What the exercise asks: Each line of the data below from the one holding "According to r²SCAN, a" to the one holding "HSE run on La4SnSe3", inclusive, is to be reproduced exactly; no other line belongs in the answer.

(Dataset entries)
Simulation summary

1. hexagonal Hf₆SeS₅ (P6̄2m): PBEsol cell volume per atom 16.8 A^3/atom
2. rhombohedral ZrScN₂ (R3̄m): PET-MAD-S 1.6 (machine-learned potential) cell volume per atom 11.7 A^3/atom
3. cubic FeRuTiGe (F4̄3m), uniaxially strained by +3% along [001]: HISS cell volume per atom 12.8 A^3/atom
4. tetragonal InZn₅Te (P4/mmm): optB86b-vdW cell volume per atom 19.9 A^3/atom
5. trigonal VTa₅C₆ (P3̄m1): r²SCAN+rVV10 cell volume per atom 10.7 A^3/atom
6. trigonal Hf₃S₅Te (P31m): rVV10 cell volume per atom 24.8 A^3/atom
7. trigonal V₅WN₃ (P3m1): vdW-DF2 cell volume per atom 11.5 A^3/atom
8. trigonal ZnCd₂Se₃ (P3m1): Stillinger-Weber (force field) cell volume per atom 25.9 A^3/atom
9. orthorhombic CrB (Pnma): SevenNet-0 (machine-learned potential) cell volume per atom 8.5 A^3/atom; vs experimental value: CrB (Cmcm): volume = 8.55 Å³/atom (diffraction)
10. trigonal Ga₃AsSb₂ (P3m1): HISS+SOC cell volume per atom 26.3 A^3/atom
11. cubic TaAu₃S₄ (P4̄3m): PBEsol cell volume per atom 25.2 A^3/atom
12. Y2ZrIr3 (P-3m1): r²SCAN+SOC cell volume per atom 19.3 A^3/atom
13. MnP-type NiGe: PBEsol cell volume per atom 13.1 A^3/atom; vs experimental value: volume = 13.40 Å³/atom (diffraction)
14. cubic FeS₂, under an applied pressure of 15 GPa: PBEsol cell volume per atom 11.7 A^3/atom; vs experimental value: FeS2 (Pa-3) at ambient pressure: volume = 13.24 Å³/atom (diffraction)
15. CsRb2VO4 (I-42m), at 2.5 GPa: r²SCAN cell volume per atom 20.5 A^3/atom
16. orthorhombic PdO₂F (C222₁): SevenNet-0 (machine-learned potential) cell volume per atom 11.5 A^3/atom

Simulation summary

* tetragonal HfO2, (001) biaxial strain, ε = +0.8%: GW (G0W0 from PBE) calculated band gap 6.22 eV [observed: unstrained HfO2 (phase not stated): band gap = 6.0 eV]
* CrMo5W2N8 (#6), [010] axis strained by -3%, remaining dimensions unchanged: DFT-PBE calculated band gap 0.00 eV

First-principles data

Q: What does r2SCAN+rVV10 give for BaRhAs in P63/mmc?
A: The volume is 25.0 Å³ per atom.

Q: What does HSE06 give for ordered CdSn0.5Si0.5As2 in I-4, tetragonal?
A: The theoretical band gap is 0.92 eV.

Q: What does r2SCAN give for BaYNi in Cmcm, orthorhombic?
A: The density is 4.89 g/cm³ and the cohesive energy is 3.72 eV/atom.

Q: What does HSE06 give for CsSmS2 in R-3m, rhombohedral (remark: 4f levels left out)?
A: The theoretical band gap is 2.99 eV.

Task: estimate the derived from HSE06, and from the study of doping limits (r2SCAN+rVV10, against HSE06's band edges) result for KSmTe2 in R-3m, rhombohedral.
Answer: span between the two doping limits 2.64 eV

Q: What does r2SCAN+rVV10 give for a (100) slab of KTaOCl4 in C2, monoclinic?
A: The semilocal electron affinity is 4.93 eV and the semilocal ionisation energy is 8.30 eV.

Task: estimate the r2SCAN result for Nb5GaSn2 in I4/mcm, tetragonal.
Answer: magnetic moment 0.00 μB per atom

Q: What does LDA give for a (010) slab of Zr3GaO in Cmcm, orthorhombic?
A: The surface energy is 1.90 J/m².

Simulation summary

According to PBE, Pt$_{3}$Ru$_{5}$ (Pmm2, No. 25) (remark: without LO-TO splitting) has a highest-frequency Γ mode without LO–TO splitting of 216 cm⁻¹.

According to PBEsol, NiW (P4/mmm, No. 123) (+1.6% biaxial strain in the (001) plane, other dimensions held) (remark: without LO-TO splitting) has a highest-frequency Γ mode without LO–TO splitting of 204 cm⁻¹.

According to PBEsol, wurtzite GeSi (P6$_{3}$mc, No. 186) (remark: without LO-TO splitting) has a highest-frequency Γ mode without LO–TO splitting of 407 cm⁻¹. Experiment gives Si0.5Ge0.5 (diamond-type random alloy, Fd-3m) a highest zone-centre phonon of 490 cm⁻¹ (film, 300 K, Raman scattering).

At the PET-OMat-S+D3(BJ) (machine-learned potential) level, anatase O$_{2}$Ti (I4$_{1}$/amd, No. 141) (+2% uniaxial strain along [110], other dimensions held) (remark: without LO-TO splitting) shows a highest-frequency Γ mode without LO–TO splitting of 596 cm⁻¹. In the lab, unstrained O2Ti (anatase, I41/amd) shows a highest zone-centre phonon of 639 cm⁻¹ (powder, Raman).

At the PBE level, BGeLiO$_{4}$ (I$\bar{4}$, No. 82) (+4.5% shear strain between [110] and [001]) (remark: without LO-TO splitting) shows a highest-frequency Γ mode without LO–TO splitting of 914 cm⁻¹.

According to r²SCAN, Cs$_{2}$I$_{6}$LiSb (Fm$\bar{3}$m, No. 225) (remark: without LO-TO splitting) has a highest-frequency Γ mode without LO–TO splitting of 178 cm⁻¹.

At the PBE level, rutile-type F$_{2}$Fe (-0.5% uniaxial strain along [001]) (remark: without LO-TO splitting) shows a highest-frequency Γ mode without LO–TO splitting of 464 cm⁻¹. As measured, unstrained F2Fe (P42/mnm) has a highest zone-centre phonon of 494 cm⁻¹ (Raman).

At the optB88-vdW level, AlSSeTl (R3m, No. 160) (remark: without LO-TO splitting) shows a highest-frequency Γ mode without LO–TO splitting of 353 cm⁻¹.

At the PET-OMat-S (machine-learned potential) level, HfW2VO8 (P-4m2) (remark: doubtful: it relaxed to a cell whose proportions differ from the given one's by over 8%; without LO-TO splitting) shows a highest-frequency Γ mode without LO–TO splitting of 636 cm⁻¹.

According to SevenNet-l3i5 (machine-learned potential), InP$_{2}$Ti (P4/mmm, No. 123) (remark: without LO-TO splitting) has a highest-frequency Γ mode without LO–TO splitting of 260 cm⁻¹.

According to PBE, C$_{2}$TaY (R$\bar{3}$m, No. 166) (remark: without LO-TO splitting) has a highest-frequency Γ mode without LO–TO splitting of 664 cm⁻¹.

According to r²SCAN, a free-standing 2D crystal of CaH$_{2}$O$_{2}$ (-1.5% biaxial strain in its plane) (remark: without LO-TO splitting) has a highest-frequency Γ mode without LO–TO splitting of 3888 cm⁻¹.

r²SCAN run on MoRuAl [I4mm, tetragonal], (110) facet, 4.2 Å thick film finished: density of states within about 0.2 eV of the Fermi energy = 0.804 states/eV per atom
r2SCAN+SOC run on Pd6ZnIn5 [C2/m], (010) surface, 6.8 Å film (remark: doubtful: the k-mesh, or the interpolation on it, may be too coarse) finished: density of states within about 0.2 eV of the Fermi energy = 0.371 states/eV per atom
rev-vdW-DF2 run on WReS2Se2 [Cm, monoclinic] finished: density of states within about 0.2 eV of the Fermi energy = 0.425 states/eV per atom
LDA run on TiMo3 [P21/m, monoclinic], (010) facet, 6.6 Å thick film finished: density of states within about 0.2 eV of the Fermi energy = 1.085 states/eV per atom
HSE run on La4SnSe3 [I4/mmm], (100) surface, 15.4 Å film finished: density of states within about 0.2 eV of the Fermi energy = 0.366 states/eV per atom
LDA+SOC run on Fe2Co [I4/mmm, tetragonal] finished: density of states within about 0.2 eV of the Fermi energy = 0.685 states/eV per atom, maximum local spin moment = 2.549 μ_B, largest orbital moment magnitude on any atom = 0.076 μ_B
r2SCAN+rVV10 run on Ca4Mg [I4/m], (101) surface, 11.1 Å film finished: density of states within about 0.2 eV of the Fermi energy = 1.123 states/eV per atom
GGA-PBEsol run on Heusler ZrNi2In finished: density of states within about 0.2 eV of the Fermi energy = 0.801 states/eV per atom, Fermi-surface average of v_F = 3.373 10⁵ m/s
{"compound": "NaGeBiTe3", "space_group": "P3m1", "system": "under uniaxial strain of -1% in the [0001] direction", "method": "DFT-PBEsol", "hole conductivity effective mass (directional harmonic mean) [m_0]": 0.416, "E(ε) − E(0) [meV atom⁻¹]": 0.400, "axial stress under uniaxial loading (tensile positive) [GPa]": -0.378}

Solved problem:
According to r²SCAN, a free-standing 2D crystal of CaH$_{2}$O$_{2}$ (-1.5% biaxial strain in its plane) (remark: without LO-TO splitting) has a highest-frequency Γ mode without LO–TO splitting of 3888 cm⁻¹.

r²SCAN run on MoRuAl [I4mm, tetragonal], (110) facet, 4.2 Å thick film finished: density of states within about 0.2 eV of the Fermi energy = 0.804 states/eV per atom
r2SCAN+SOC run on Pd6ZnIn5 [C2/m], (010) surface, 6.8 Å film (remark: doubtful: the k-mesh, or the interpolation on it, may be too coarse) finished: density of states within about 0.2 eV of the Fermi energy = 0.371 states/eV per atom
rev-vdW-DF2 run on WReS2Se2 [Cm, monoclinic] finished: density of states within about 0.2 eV of the Fermi energy = 0.425 states/eV per atom
LDA run on TiMo3 [P21/m, monoclinic], (010) facet, 6.6 Å thick film finished: density of states within about 0.2 eV of the Fermi energy = 1.085 states/eV per atom
HSE run on La4SnSe3 [I4/mmm], (100) surface, 15.4 Å film finished: density of states within about 0.2 eV of the Fermi energy = 0.366 states/eV per atom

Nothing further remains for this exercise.